Disappointed, I sighed. “Oh. Okay. Can you recommend another restaurant?”

“Please try the rooftop restaurant at Aria, our sister hotel not too far from here.”

I started laughing. “They sent me here. They’re closed for the winter.”

He laughed too. “One moment, ma’am.” He left and came back a few moments later.

“The kitchen says if you would like to eat right now, we can serve you.”

It was only 4 pm, but I was starving. I had been sightseeing all day and had not stopped for lunch. “That would be lovely.”

He escorted me to a table for two to a window overlooking what seemed to be all the rooftops of Prague.

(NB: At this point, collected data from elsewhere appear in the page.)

Simulation summary

VBe16Sn7Ge8As32 in P-4, no. 81 was studied in r2SCANh, where its volume equals 20.9 Å³/atom.
Within DFT (r2SCAN), Cd3BeSe4 in I-42m is found to have a volume of 25.3 Å³/atom.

Calculated properties

* RhSn$_2$ [I4/mcm, tetragonal], Ag replacing Rh (Ag$_{\mathrm{Rh}}$), substituted fraction x = 1/8: N12 (remark: doubtful) substitution energy 1.60 eV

Computed values

Crystal & Symmetry & Functional & Remark & Energy of formation [eV per atom] \\
\hline
V2HfO4 & I4_1/amd & DFT-HSE06 & - & -2.93 \\
V4CN3 & Cmm2 & DFT-PBEsol & - & -1.08 \\
Rh2NbTa5 & P-4m2 & DFT-r2SCAN & - & -0.35 \\
Al3Cu2Ru & P-3m1 & PET-MAD-S 1.6 (machine-learned potential) & - & -0.46 \\
GaAuS2 & P4_2/m & MACE-MPA-0 (machine-learned potential) & - & -0.44 \\
Zr4Ta4CuAu3 & I4mm & DFT-r2SCAN & - & -0.27 \\
Na4PdPtH4 & Cmmm & mBEEF & - & -0.35 \\
PdKRbCl4 & Pmmm & DFT-HSE06 & - & -1.56 \\
TaIrPtNi & Pmmm & DFT-r2SCAN & - & -0.59 \\
Pd2TiMg & Fm-3m & DFT-PBEsol & - & -0.60 \\
Cd2MgBa3O6 & C2 & DFT-r2SCAN & - & -2.26 \\
In4Se3S & Cm & rVV10 & - & -0.51 \\
MgCaSrPSb & Cmc2_1 & DFT (LDA) & - & -1.05 \\
PtSSe & C2/m & RPA@r2SCAN & - & -0.43 \\
Zn4Mg2SSe2Te3 & Pm & MACE-MPA-0 (machine-learned potential) & - & -0.74 \\
CaPdAuZn & R3m & DFT-r2SCAN & - & -0.62 \\
barium triselenide (BaSe3) & Pc & DFT-HSE06 & doubtful: it relaxed to a cell whose proportions differ from the given one's by over 8% & -1.16 \\
InAl2P2As & P3m1 & DFT-r2SCAN & - & -0.57 \\
TiZr5O6 & P-6 & DFT (LDA) & doubtful: it includes the strain energy of another functional's geometry & -3.10 \\
MoWC2 & P-6 & r2SCAN+SOC & - & 0.07 \\
LiK2BiI6 & R3 & PET-MAD-S 1.6 (machine-learned potential) & - & -1.31 \\
Ti4PbO9 & C2 & DFT-PBEsol & - & -2.81 \\
Al5Si & Cmmm & DFT-PBEsol & - & 0.04 \\
In2B2As3Sb & Cm & DFT (LDA) & doubtful: it includes the strain energy of another functional's geometry & 0.20 \\
NbRhCo3Ni & R3m & DFT-r2SCAN & - & -0.18 \\
Zn3BeO4 & I-42m & DFT-PBEsol & - & -1.77 \\
InZr2N & R3m & mBEEF & - & -1.17 \\
TiLu2O5 & C2/c & DFT-r2SCAN & - & -3.64 \\
PbMgCs2Te4 & I-42m & DFT-HSE06 & - & -0.81 \\
Ti3ZrO2S2 & P3m1 & DFT-r2SCAN & - & -1.99 \\
InAg2Sr & F-43m & DFT-HSE06 & - & -0.11 \\
SnCoMg2 & P6_3/mmc & DFT-r2SCAN & - & -0.04 \\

View from Terasa restaurant

He took my coat and pulled out the chair for me. After I sat down, he lit a candle on the table. Being the only person in the restaurant, I felt like a queen. As I perused the menu, I realized that no matter what I ordered, it would be delicious. After two plus weeks of eating heavy meat dishes, I was ecstatic to see several seafood dishes on the menu. After I ordered, he returned with an amuse-bouche of salmon terrine. I love the concept of amuse-bouche. I’ve never taken French, so I don’t know the direct translation, but in my mind it means, “A little kiss of food. Just for you.” It’s always a surprise when it arrives and I’ve never been disappointed by what the chef offers.

salmon terrine amuse-bouche

The first course was a goat cheese and sun-dried tomato mille feuille. When I saw it on the menu, I liked all the ingredients, but, have never taken French, was not sure how to pronounce it. “I’ll have the mmmmm….” I said, pointing at the menu. “Ah, the mille feuille. An excellent choice,” rolled off the waiter’s tongue.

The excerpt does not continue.